Task prompt
Go to the line holding "Quantum ESPRESSO relaxed" in the entries below and write out exactly every line down to and including the line holding "r2SCAN+SOC (our DFT code) |".

Segment Open

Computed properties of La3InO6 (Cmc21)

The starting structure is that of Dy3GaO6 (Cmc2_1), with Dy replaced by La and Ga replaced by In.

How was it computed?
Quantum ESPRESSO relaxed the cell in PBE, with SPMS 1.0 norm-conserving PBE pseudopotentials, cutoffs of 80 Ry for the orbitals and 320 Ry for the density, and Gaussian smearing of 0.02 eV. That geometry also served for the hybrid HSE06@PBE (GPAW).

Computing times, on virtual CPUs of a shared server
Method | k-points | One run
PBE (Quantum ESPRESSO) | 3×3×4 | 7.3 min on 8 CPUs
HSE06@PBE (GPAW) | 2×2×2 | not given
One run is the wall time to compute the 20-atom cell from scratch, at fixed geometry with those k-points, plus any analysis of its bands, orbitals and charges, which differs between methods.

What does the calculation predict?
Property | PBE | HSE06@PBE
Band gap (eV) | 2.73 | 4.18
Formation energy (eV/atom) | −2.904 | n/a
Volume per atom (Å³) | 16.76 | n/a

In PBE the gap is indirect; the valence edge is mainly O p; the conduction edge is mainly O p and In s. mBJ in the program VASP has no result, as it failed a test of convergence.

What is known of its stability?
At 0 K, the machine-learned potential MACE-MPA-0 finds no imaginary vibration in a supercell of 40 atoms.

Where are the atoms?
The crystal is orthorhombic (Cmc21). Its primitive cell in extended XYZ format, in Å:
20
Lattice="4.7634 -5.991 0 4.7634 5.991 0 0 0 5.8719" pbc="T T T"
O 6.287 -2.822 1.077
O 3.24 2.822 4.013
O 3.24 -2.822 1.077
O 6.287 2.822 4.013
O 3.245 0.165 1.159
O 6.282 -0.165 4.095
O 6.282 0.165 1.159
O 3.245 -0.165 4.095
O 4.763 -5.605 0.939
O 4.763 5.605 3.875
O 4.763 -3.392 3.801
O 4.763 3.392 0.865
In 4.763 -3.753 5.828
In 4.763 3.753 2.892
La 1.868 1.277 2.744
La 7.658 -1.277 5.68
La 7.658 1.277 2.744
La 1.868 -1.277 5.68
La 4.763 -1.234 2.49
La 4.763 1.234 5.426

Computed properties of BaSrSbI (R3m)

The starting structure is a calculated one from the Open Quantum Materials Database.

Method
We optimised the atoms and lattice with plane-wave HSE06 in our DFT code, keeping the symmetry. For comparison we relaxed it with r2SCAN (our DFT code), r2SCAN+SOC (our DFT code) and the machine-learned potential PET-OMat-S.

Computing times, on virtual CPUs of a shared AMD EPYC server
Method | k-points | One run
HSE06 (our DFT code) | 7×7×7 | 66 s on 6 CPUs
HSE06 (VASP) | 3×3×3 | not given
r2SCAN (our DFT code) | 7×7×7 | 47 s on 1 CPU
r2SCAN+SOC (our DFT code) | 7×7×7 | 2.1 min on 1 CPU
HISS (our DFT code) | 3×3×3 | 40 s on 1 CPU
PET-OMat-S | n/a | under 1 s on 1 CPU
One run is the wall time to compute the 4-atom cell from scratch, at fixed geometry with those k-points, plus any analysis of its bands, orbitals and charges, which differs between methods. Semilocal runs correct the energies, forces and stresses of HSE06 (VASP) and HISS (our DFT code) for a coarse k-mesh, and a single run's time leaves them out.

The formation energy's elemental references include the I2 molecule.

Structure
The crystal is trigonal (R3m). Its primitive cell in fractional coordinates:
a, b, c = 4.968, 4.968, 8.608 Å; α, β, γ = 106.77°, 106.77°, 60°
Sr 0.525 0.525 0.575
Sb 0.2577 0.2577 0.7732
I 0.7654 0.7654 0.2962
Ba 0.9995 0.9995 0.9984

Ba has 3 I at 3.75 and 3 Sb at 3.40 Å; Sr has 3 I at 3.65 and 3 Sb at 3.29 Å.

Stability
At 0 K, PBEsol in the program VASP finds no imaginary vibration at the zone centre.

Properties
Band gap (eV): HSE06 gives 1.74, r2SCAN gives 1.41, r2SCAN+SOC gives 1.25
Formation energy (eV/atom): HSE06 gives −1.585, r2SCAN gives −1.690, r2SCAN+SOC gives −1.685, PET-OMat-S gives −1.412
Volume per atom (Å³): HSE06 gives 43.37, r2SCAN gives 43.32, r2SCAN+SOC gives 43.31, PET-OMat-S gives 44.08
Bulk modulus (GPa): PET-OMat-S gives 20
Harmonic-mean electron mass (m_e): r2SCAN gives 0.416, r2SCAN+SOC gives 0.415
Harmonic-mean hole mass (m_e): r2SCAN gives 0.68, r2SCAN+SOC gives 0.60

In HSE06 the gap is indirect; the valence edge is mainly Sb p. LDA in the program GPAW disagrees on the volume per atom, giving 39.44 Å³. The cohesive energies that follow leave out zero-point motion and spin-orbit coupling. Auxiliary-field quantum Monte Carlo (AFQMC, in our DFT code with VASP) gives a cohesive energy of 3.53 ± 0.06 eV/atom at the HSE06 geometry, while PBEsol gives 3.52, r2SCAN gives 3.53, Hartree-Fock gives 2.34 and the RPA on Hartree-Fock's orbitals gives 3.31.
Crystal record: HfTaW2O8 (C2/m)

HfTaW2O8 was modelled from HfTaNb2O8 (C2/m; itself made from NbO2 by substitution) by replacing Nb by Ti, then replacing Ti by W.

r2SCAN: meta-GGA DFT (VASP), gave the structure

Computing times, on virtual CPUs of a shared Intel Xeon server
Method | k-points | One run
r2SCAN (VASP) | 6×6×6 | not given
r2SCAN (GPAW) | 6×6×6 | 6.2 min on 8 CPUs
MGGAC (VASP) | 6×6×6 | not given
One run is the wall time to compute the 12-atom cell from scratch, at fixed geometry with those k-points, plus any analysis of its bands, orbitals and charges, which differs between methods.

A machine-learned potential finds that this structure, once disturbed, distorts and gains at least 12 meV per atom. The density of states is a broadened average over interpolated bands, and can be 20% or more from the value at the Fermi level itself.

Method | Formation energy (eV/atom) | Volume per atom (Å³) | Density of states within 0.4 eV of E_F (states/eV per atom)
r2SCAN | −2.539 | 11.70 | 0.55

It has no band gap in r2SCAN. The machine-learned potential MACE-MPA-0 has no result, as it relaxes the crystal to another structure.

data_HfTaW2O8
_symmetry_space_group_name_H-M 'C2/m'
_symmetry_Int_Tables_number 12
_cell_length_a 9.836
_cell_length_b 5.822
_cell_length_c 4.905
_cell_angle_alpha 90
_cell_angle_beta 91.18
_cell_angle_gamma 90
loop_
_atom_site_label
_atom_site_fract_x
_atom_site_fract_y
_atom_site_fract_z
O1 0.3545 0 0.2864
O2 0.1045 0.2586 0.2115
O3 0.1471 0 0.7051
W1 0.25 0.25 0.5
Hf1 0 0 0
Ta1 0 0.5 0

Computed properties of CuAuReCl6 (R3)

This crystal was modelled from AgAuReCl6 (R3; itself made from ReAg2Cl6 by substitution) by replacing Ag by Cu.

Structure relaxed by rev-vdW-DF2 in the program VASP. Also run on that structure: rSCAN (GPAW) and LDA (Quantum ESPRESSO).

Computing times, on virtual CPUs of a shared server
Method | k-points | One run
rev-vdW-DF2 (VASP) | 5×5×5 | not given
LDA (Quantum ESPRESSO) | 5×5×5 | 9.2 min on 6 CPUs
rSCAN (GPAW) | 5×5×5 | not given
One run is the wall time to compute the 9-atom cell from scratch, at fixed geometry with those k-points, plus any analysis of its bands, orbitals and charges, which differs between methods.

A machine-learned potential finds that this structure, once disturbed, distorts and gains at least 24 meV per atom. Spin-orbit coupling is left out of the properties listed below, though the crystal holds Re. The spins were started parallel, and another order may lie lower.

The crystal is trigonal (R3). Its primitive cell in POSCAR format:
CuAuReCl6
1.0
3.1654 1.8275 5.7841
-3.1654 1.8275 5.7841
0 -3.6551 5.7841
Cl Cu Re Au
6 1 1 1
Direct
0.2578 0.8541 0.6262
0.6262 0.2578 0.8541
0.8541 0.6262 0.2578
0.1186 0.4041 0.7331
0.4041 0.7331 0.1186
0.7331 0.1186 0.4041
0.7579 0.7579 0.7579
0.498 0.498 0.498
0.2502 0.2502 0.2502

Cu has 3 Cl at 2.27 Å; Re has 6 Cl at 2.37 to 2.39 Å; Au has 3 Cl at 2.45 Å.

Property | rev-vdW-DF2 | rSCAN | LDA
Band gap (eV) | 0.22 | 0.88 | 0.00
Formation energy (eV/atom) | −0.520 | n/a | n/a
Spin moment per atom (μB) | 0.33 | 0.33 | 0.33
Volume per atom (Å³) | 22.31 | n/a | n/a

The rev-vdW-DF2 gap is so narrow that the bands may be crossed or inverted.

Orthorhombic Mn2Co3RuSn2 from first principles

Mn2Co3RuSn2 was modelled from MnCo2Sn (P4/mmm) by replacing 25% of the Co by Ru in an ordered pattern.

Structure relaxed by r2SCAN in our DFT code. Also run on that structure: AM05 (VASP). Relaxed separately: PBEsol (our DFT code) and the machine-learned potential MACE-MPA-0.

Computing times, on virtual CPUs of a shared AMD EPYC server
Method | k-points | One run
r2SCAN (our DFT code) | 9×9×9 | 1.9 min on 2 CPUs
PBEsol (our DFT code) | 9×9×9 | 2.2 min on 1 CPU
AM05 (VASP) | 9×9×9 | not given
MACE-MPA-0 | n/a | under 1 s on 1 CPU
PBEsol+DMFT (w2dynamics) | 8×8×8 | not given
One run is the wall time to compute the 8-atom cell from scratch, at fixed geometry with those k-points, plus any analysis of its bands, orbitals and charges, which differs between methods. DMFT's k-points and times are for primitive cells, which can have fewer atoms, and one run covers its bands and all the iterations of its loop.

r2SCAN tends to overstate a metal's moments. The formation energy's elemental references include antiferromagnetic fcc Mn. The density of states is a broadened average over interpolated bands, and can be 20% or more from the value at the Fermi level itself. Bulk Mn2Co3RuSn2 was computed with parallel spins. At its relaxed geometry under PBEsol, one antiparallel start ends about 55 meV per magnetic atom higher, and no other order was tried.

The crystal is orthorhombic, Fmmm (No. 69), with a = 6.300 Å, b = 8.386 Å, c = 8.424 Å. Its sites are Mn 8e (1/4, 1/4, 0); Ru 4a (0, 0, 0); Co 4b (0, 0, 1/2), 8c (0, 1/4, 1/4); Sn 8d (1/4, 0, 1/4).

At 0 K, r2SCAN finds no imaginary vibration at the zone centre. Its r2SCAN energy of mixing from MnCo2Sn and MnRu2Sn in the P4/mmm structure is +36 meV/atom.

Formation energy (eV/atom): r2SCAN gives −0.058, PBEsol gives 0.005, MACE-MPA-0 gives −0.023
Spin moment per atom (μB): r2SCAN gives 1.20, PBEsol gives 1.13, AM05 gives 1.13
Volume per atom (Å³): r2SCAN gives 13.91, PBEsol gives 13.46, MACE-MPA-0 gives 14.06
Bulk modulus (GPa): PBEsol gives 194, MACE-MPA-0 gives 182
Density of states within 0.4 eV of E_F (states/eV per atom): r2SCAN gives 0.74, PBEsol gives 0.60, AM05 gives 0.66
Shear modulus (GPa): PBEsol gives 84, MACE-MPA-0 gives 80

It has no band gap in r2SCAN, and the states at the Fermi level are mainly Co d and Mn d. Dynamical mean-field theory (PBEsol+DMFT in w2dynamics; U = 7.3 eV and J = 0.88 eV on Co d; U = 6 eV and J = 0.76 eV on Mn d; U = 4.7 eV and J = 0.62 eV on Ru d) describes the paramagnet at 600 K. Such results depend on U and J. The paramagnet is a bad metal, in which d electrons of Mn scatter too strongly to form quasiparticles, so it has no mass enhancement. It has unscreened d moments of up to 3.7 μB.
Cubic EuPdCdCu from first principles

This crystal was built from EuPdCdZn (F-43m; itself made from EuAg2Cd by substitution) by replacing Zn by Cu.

Segment Closed

Result below
Quantum ESPRESSO relaxed the cell in PBE, with SPMS 1.0 norm-conserving PBE pseudopotentials, cutoffs of 80 Ry for the orbitals and 320 Ry for the density, and Gaussian smearing of 0.02 eV. That geometry also served for the hybrid HSE06@PBE (GPAW).

Computing times, on virtual CPUs of a shared server
Method | k-points | One run
PBE (Quantum ESPRESSO) | 3×3×4 | 7.3 min on 8 CPUs
HSE06@PBE (GPAW) | 2×2×2 | not given
One run is the wall time to compute the 20-atom cell from scratch, at fixed geometry with those k-points, plus any analysis of its bands, orbitals and charges, which differs between methods.

What does the calculation predict?
Property | PBE | HSE06@PBE
Band gap (eV) | 2.73 | 4.18
Formation energy (eV/atom) | −2.904 | n/a
Volume per atom (Å³) | 16.76 | n/a

In PBE the gap is indirect; the valence edge is mainly O p; the conduction edge is mainly O p and In s. mBJ in the program VASP has no result, as it failed a test of convergence.

What is known of its stability?
At 0 K, the machine-learned potential MACE-MPA-0 finds no imaginary vibration in a supercell of 40 atoms.

Where are the atoms?
The crystal is orthorhombic (Cmc21). Its primitive cell in extended XYZ format, in Å:
20
Lattice="4.7634 -5.991 0 4.7634 5.991 0 0 0 5.8719" pbc="T T T"
O 6.287 -2.822 1.077
O 3.24 2.822 4.013
O 3.24 -2.822 1.077
O 6.287 2.822 4.013
O 3.245 0.165 1.159
O 6.282 -0.165 4.095
O 6.282 0.165 1.159
O 3.245 -0.165 4.095
O 4.763 -5.605 0.939
O 4.763 5.605 3.875
O 4.763 -3.392 3.801
O 4.763 3.392 0.865
In 4.763 -3.753 5.828
In 4.763 3.753 2.892
La 1.868 1.277 2.744
La 7.658 -1.277 5.68
La 7.658 1.277 2.744
La 1.868 -1.277 5.68
La 4.763 -1.234 2.49
La 4.763 1.234 5.426

Computed properties of BaSrSbI (R3m)

The starting structure is a calculated one from the Open Quantum Materials Database.

Method
We optimised the atoms and lattice with plane-wave HSE06 in our DFT code, keeping the symmetry. For comparison we relaxed it with r2SCAN (our DFT code), r2SCAN+SOC (our DFT code) and the machine-learned potential PET-OMat-S.

Computing times, on virtual CPUs of a shared AMD EPYC server
Method | k-points | One run
HSE06 (our DFT code) | 7×7×7 | 66 s on 6 CPUs
HSE06 (VASP) | 3×3×3 | not given
r2SCAN (our DFT code) | 7×7×7 | 47 s on 1 CPU
r2SCAN+SOC (our DFT code) | 7×7×7 | 2.1 min on 1 CPU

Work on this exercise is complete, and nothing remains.